Hi Sebastian,
Am 2013-04-13 15:03, schrieb Sebastian Schuberth:
> [...] As long as this is the case I guess there will be some confusion about
> what "native" is and how line end conversion works. Maybe some day all
> of the Git functionality will be available in libgit2, and someone
> could come up with a Git client that just links against libgit2.
Ok, thanks!
> Why are you bothering with .gitattributes and core.eol after all and
> not simply use core.autocrlf=true, which is what the Git for Windows
> installer suggests by default?
Well... when I started with Git and was only learning it, things were already
overwhelming enough: a complicated repository conversion from Subversion, including
history rewriting, occupied me enough so that I did not want to dig through yet another
frustratingly complex topic. So I decided to defer this until later, and the only safe
way to do this seemed to be setting core.autocrlf=false even on Windows (I was
planning / intending for a single, controlled "renormalize line endings" commit, rather
than Git interfering with things when I was not prepared for them).
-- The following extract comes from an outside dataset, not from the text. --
Surrogate-model predictions for possibly hypothetical materials (not simulated directly)

[ML-r2SCAN] Cu3Sb in contact with Al2O3 (remark: a learned potential made the glass; this method failed a lab check): effective work function (EWF) = 4.38 eV
[ML-r2SCAN+rVV10] W(110)/Sr2TiO4(001) (K2NiF4 structure) (remark: this method failed a lab check): work of separation W_sep = 1.38 J/m2
[ML-HSE06 + spin-orbit coupling] Al0.625Ga0.375As0.25P0.75/GaAs0.4375P0.5625 on GaP(001) (remark: this method failed a lab check): barrier height for electrons going from Al0.625Ga0.375As0.25P0.75 to GaAs0.4375P0.5625 = 0.37 eV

Then, my repository has many kinds of text files: not just C/C++ source, but also many
kinds of script, and even several data files have text format. Especially with all those
I wanted to initiate and review any eol normalization explicitly.
And finally,
http://timclem.wordpress.com/2012/03/01/mind-the-end-of-your-line/ clearly
labels core.autocrlf etc. as "The Old System", and .gitattributes as "The New
System" (which also seems much simpler to understand), so I wanted to get it "right"
from the start. ;)
Same problem description, with proposal of a fix.
I searched some more, the above is referring to
http://thread.gmane.org/gmane.comp.version-control.msysgit/17193/focus=17194
But I wonder if this commit ever made it somewhere?